The Firmness of the Energy Legal Structure
If we dissect the architecture of our oil and gas laws, the correctness of the non-subsidised fuel price increase rests on the firm separation of commercial commodities and subsidies, which actually has a very solid legal foundation. Its highest basis is rooted in Law Number 22 of 2001 concerning Oil and Natural Gas, specifically Articles 53 to 58, which strictly regulate downstream business activities, licensing, and distribution supervision. This law clearly separates the purely commercial business domain from the area of state intervention to support public needs.
To ensure that state intervention is well-targeted, Presidential Regulation Number 191 of 2014 concerning the Provision, Distribution, and Retail Selling Price of Fuel Oil was enacted. This legendary regulation is the holy book for grouping fuel types, firmly separating Certain Fuel Types (subsidised), Special Assignment Fuel Types (Pertalite), and General Fuel Types (Pertamax and above). The basic price formula for general fuel was then derived through Minister of Energy and Mineral Resources Decree Number 245.K/MG.01/MEM.M/2022, which releases Pertamax to the market mechanism, referring to the published price of Singapore Mogas 92.

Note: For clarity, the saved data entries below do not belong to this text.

First-principles data

GGA-PBEsol run on CoNiSe4 (P2/m, no. 10), (110) surface plane, thickness t = 5.8 Å finished: work function = 4.91 eV
GGA-PBEsol run on SrBi2O4, nanosheet (remark: doubtful: it includes the strain energy of another functional's geometry) finished: formation energy = -1.70 eV/atom
r²SCAN run on Y4As2S3 (P-6m2) finished: shear modulus (Hill average) = 33.39 GPa, Young's modulus (Hill average) = 86.33 GPa, elastic constant C11 = 122.0 GPa, elastic constant C12 = 58.80 GPa, elastic constant C13 = 31.21 GPa, elastic constant C33 = 138.9 GPa
LDA run on TiTaAl6 (Cmmm, no. 65), neutral titanium-on-tantalum antisite (TiTa), 32-atom simulation cell finished: density of states within about 0.4 eV of the Fermi level = 0.356 states/eV per atom
r²SCAN run on Ta2WMo2 (Fmmm), (010) surface, 4.6 Å film finished: density of states within about 0.2 eV of the Fermi level = 1.136 states/eV per atom
WC run on Pd5Ni (P-3m1, no. 164), (10-10) surface plane, thickness t = 9.6 Å finished: net magnetic moment = 0.41 μB/atom
PET-OMAD-S (machine-learned potential) run on Pt3Se4Te2 (C2/m) (remark: doubtful: it relaxed to a cell whose proportions differ from the given one's by over 8%) finished: volume = 21.5 Å³/atom
GGA-PBEsol run on FeB (Pnma), (001) surface, 4.0 Å film finished: density of states within about 0.2 eV of the Fermi level = 0.411 states/eV per atom, spin polarisation near the Fermi level = -34.14 %, largest spin moment on one atom = 2.314 μB
r²SCAN run on VSnS4 (P2/m, no. 10), antimony replacing tin (Sb_Sn), 1-in-4 replacement (remark: not the ground state) finished: density of states within about 0.4 eV of the Fermi level = 0.412 states/eV per atom, net spin moment of the cell = 0.009 μB, largest spin moment on one atom = 1.175 μB
PET-MAD-S 1.6+D3(BJ) (machine-learned potential) run on BiSbSe2Te (P2/m) finished: bulk modulus = 35 GPa; vs experimental value: BiSbSe2Te (alloy, R-3m): bulk modulus 46.5 GPa (high-pressure X-ray diffraction)
GGA-PBEsol run on AgCuSn (I4/mmm, no. 139), (100) surface plane, thickness t = 4.1 Å finished: density of states within about 0.2 eV of the Fermi level = 0.518 states/eV per atom
GGA-PBE run on Na2LiF3 (P-3m1), neutral F vacancy (next to 3 Li and 3 Na), 24-atom cell (remark: doubtful) finished: net spin moment of the cell = 0.125 μB, largest spin moment on one atom = 0.002 μB
GGA-PBEsol run on alpha-GeSe (Pnma, no. 62), nanosheet, 3-layer finished: ionization energy = 4.58 eV; vs experimental value: GeSe (orthorhombic (GeS-type, Pnma)): ionisation energy 5.47 eV (photoemission)
GGA-PBEsol run on B1 KF, (110) surface plane, thickness t = 9.4 Å finished: ionization energy = 5.63 eV; vs experimental value: KF (Fm-3m): ionisation energy 10.44 eV (photoelectric threshold)
GGA-PBEsol run on Ga2Al3As5 (R3m, no. 160), (11-20) surface plane, thickness t = 8.1 Å finished: computed smallest direct gap = 1.457 eV
SevenNet-l3i5 (machine-learned potential) run on TaNbGa6 (C2/m, no. 12), neutral gallium-site vacancy (VGa) (next to 8 Ga, 2 Nb and 2 Ta), relative to the pure elements, supercell of 24 atoms finished: formation energy = 1.23 eV
r²SCAN run on In5AlP6 (Pmm2, no. 25) finished: hole mass (harmonic mean over directions) = 0.230 m_e
BLYP run on Sn3GeO4, nanosheet (remark: doubtful) finished: ionization energy = 5.12 eV
HSE06@PBE run on Lu2Si2O7 (C2/m, no. 12), (110) surface plane, thickness t = 15.8 Å finished: computed smallest direct gap = 5.952 eV; vs experimental value: bulk Lu2Si2O7 (C2/m): optical gap 7.15 eV (10 K, exciton peak in synchrotron VUV luminescence excitation)
r²SCAN run on Hf6ZrN7 (C2/m) finished: density of states within about 0.4 eV of the Fermi level = 0.298 states/eV per atom
PBE+D3(BJ) run on TaSn2S3Se3 (Cm), sheet, 2 layers finished: density of states within about 0.2 eV of the Fermi level = 0.211 states/eV per atom
PBE+D3(BJ) run on HfZr2Se6 (R-3, no. 148) finished: volume = 24.3 Å³/atom
GGA-PBE run on cubic Li3Sb, (110) surface plane, thickness t = 9.2 Å finished: electron affinity = 2.85 eV; vs experimental value: Li3Sb (hexagonal, P63/mmc): electron affinity 2.9 eV (n-type photocathode)
optB86b-vdW run on β-Ti3Au (Pm-3n), Ag substituting for Au, 1 in 8 finished: density of states within about 0.4 eV of the Fermi level = 1.167 states/eV per atom
GGA-PBEsol run on Ag2CuSn (P2_1/m, no. 11), (100) surface plane, thickness t = 4.9 Å finished: surface energy = 0.79 J/m2
GGA-PBEsol run on Cd4Te2SeS (P-42m, no. 111) finished: mean electron effective mass = 0.05 m_e
GGA-PBEsol run on Y2ScInN4 (C2/m, no. 12), (010) surface plane, thickness t = 8.4 Å finished: surface energy = 2.30 J/m2
PBEsol+D3(BJ) run on zinc-blende GaSb (F-43m, no. 216), neutral antimony-on-gallium antisite (SbGa), 32-atom host supercell, Sb-rich regime (remark: doubtful: it includes the strain energy of another functional's geometry) finished: formation energy = 1.23 eV
PBE+D4 run on Bi2Sb2Se3Te3 (Pm, no. 6) finished: bulk modulus = 39 GPa
r²SCAN run on HfZr2TiO8 (Cmmm, no. 65) finished: lattice constant a = 6.757 Å, lattice constant b = 6.790 Å, lattice constant c = 6.352 Å
PBE+D3 run on SnSSe (P6_3mc, no. 186), neutral sulfur-on-selenium antisite (SSe), +1.6% biaxial strain in the (0001) plane of the ordered structure, 24-atom supercell, referenced to the pure elements finished: formation energy = -0.17 eV
GGA-PBEsol run on L12 TiCo3, (111) surface plane, thickness t = 6.1 Å finished: computed band gap = 0.00 eV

With LDA, we obtain for Si9Ge3N16 [P1] a lattice constant a of 5.684 Å, a lattice constant b of 7.847 Å and a lattice constant c of 7.866 Å. Calculations on a titanium substitutional on hafnium (Ti_{Hf}) in C15 HfNi₂ [Fd3̄m] (1 of 8 replaced) with PBEsol yield a lattice constant a of 6.809 Å, a mean distance from the doped site to its 16 nearest neighbours of 2.828 Å and a change in volume per atom of -1.092 %. With PBEsol, we obtain for tetragonal ordered AlP₀.₂As₀.₈ [I4̄m2] a lattice constant a of 3.990 Å, a lattice constant c of 28.14 Å, a density of 3.451 g/cm³, a mean distance to the nearest neighbour of 2.436 Å and a shortest distance between two atoms of 2.395 Å. With rVV10, we obtain for monoclinic GeSb₂STe₃ [Cm] a lattice constant a of 7.353 Å, a lattice constant b of 4.247 Å, a lattice constant c of 13.96 Å, a density of 5.659 g/cm³, a mean distance to the nearest neighbour of 2.953 Å and a mean distance from Ge to its 3 nearest neighbours of 2.854 Å. With r²SCAN, we obtain for a palladium substitutional on ruthenium (Pd_{Ru}) (next to 6 Pt and 6 Ru) in rhombohedral Ru₂Pt [R32] (1 of 16 replaced) a lattice constant a of 4.741 Å, a lattice constant c of 13.12 Å, a mean distance from the doped site to its 12 nearest neighbours of 2.740 Å and a change in volume per atom of 0.496 %. With LDA, we obtain for an aluminum substitutional on tin (Al_{Sn}) (next to 8 Ag and 4 Zr) in tetragonal Zr₃Ag₃Sn₂ [P4mm] (with 12.5% aluminum) a lattice constant a of 4.413 Å, a lattice constant c of 7.864 Å, a mean distance from the doped site to its 12 nearest neighbours of 2.935 Å and a change in volume per atom of -0.852 %. With PBEsol, we obtain for TiVMnCo [P4mm] a lattice constant a of 2.892 Å, a lattice constant c of 5.744 Å, a density of 7.351 g/cm³, a mean distance to the nearest neighbour of 2.476 Å and a mean distance from Co to its 14 nearest neighbours of 2.673 Å. Calculations on a phosphorus substitutional on silicon (P_{Si}) (site 3 of 5) in monoclinic ordered Si₀.₅Sn₀.₅ [Cm] (1 of 15 replaced) with PBEsol yield a lattice constant a of 7.328 Å, a lattice constant b of 4.228 Å, a lattice constant c of 17.49 Å, a mean distance from the doped site to its 4 nearest neighbours of 2.537 Å and a change in volume per atom of -0.198 %. With LDA, we obtain for GeSiS2Se2 [C2] a lattice constant a of 7.751 Å, a lattice constant b of 9.156 Å and a lattice constant c of 5.416 Å. Calculations on an aluminum substitutional on tin (Al_{Sn}) in rhombohedral Th₂Sn₃Bi₃ [R3̄m] (1 of 12 replaced) with r²SCAN yield a lattice constant a of 6.836 Å, a lattice constant c of 16.79 Å, a mean distance from the doped site to its 12 nearest neighbours of 3.373 Å and a change in volume per atom of -0.689 %. With PBE, we obtain for a sodium substitutional on rubidium (Na_{Rb}) (site 1 of 2) in rhombohedral Rb₂Sn₂O₃ [R3̄m] (1 of 8 replaced) a lattice constant a of 6.172 Å, a lattice constant c of 15.64 Å, a mean distance from the doped site to its 6 nearest neighbours of 2.923 Å and a change in volume per atom of -0.323 %. With PBE, we obtain for trigonal W₂MoN₃ [P3m1] a lattice constant a of 2.930 Å and a lattice constant c of 19.13 Å. Calculations on Cd substituting for Ag in MgAg [P4/mmm] (under +1.5% of biaxial strain in the (001) plane, 1 in 16) with PBE yield a lattice constant a of 3.383 Å, a lattice constant c of 3.294 Å, a mean distance from the doped site to its 14 nearest neighbours of 3.125 Å and a change in volume per atom of 0.516 %. As measured, WN (P-6m2) has a = 2.893, c = 2.826 Å (hexagonal, WC type (Bh), possibly oxygen-containing). With PBE, we obtain for delta-tungsten mononitride a lattice constant a of 2.868 Å and a lattice constant c of 2.902 Å. With PBE, we obtain for trigonal MgZn₂O₃ [P3m1] (+0.75% biaxial epitaxial strain on (0001), i.e. {111} referred to the cubic parent cell) a lattice constant a of 3.295 Å and a lattice constant c of 7.932 Å. With PBEsol, we obtain for a magnesium substitutional on lithium (Mg_{Li}) in cubic ordered Na₀.₇₅Li₀.₂₅I [P4̄3m] (1 of 4 replaced) a lattice constant a of 6.924 Å, a mean distance from the doped site to its 4 nearest neighbours of 2.986 Å and a change in volume per atom of 2.131 %.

We ran r2SCAN on Sm2CrCo3Si4 (samarium chromium cobalt silicide) (P-4m2, #115) and found that its mass per unit volume is 6.87 g/cm3, its energy relative to competing phases is 29 meV per atom and its D(EF) is 0.47 per eV per atom.
When Fe2IrBe intermetallic (P4/nmm, #129) is calculated with r2SCAN, the mass per unit volume is 11.19 g/cm3, the energy relative to competing phases is 144 meV per atom, the E_coh per atom is 5.24 eV/atom and the D(EF) is 0.51 per eV per atom.
When BaCu3Ga5 intermetallic (P21/m, #11) is calculated with r2SCAN, the mass per unit volume is 7.07 g/cm3, the energy relative to competing phases is 24 meV per atom, the E_coh per atom is 3.41 eV/atom and the D(EF) is 0.25 per eV per atom.
We ran r2SCAN+U on Li7Mn20O40 (P1) and found that its mass per unit volume is 4.44 g/cm3 and its energy relative to competing phases is 38 meV per atom.
We ran r2SCAN on NdY2ZrCr6Mn2Al6C6 (Cm, #8) and found that its mass per unit volume is 5.36 g/cm3, its energy relative to competing phases is 35 meV per atom and its D(EF) is 0.38 per eV per atom.
When CaNb4Pd2 intermetallic (P4/mmm, #123) is calculated with r2SCAN, the mass per unit volume is 8.03 g/cm3, the energy relative to competing phases is 76 meV per atom, the E_coh per atom is 5.38 eV/atom and the D(EF) is 0.82 per eV per atom.
When PbNiO3 (R3c) is calculated with r2SCAN+U, the mass per unit volume is 8.81 g/cm3 and the energy relative to competing phases is -19 meV per atom.
When BaAl2Ge (barium aluminum germanide) (Amm2, #38) is calculated with r2SCAN, the mass per unit volume is 4.41 g/cm3, the energy relative to competing phases is 48 meV per atom, the E_coh per atom is 3.68 eV/atom and the D(EF) is 0.28 per eV per atom.
We ran r2SCAN on Ni3Ir7 intermetallic (C2/m, #12) and found that its mass per unit volume is 18.96 g/cm3, its energy relative to competing phases is 70 meV per atom, its E_coh per atom is 6.33 eV/atom and its D(EF) is 0.95 per eV per atom.
We ran r2SCAN+rVV10 on CuPI5 (Pnnm, #58) and found that its mass per unit volume is 4.63 g/cm3, its energy relative to competing phases is 12 meV per atom and its E_coh per atom is 2.24 eV/atom.
When Mn2CoZn (P4/mmm) is calculated with r2SCAN, the mass per unit volume is 7.36 g/cm3, the energy relative to competing phases is -9 meV per atom, the E_coh per atom is 3.36 eV/atom and the D(EF) is 0.24 per eV per atom.
When InVO3 (P21/c) (no spin) is calculated with r2SCAN+U, the mass per unit volume is 3.86 g/cm3.
We ran r2SCAN+U on MgNiZrO4 (magnesium nickel zirconium oxide) (Pnma, #62) and found that its mass per unit volume is 5.56 g/cm3 and its energy relative to competing phases is 156 meV per atom.
When Li2BON (Pmmn, #59) is calculated with r2SCAN, the mass per unit volume is 2.09 g/cm3, the energy relative to competing phases is 170 meV per atom and the E_coh per atom is 4.97 eV/atom.
We ran r2SCAN+rVV10 on Hf2Cr intermetallic (P4/nmm, #129) and found that its mass per unit volume is 11.09 g/cm3, its E_coh per atom is 5.24 eV/atom and its D(EF) is 0.838 per eV per atom.
When PdGaS3 (C2/m) is calculated with r2SCAN+rVV10, the mass per unit volume is 4.11 g/cm3, the energy relative to competing phases is 65 meV per atom and the E_coh per atom is 3.88 eV/atom.
We ran revTPSS on Fe3Al2 intermetallic (I41/amd, #141) and found that its mass per unit volume is 6.26 g/cm3 and its D(EF) is 0.82 per eV per atom.
When TiCu3Si3 (Cmcm) is calculated with r2SCAN, the mass per unit volume is 5.93 g/cm3, the energy relative to competing phases is 118 meV per atom, the E_coh per atom is 4.50 eV/atom and the D(EF) is 0.23 per eV per atom.
When Hg2MnF6 (C2/c) is calculated with r2SCAN+U+rVV10, the mass per unit volume is 7.52 g/cm3 and the energy relative to competing phases is 23 meV per atom.
We ran r2SCAN on CsRuClO6 (P-1, #2) and found that its mass per unit volume is 3.37 g/cm3, its energy relative to competing phases is 53 meV per atom and its E_coh per atom is 3.67 eV/atom.
We ran PBEsol on SrC2 (strontium carbide) (P-6m2, #187) and found that its mass per unit volume is 3.35 g/cm3 and its energy relative to competing phases is 257 meV per atom. Experiment gives SrC2 (I4/mmm) a density of 3.19 g/cm³ (pycnometry).
When Er2O2(SeO4) (I41/acd, #142) is calculated with r2SCAN+rVV10, the mass per unit volume is 7.80 g/cm3.
We ran r2SCAN+U on LaCu3AlTc3O12 (P21/m, #11) and found that its mass per unit volume is 6.69 g/cm3 and its energy relative to competing phases is 11 meV per atom.
We ran r2SCAN+rVV10 on CuMoS2 (P21/c) and found that its mass per unit volume is 5.70 g/cm3, its energy relative to competing phases is 74 meV per atom, its E_coh per atom is 4.74 eV/atom and its D(EF) is 0.15 per eV per atom.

What does this mean? Legally, Pertamax is indeed not designed for economically vulnerable citizens. Pertamax is a purely commercial consumption good. So, when the price of Pertamax jumps to Rp16,250, the government is not violating the constitution. The government is actually enforcing market law. Demanding cheap Pertamax prices is akin to demanding a café owner sell Arabica coffee at the price of roadside stall sachet coffee. It is a fundamental logical fallacy.
Looking at historical data from the last decade (2016-2026), our dependence on liquid fuel has reached a worrying critical point. According to data from the Special Task Force for Upstream Oil and Gas Business Activities (SKK Migas), Indonesia’s oil lifting production has continued to decline from around 800 thousand barrels per day in 2016 to a critical threshold below 600 barrels per day in 2026. Meanwhile, our consumption is soaring like a rocket. We are a net oil importer nation that must buy petrol from abroad using US dollars, whose price is increasingly expensive. In this macro context, allowing Pertamax prices to remain cheap is a form of long-term economic suicide.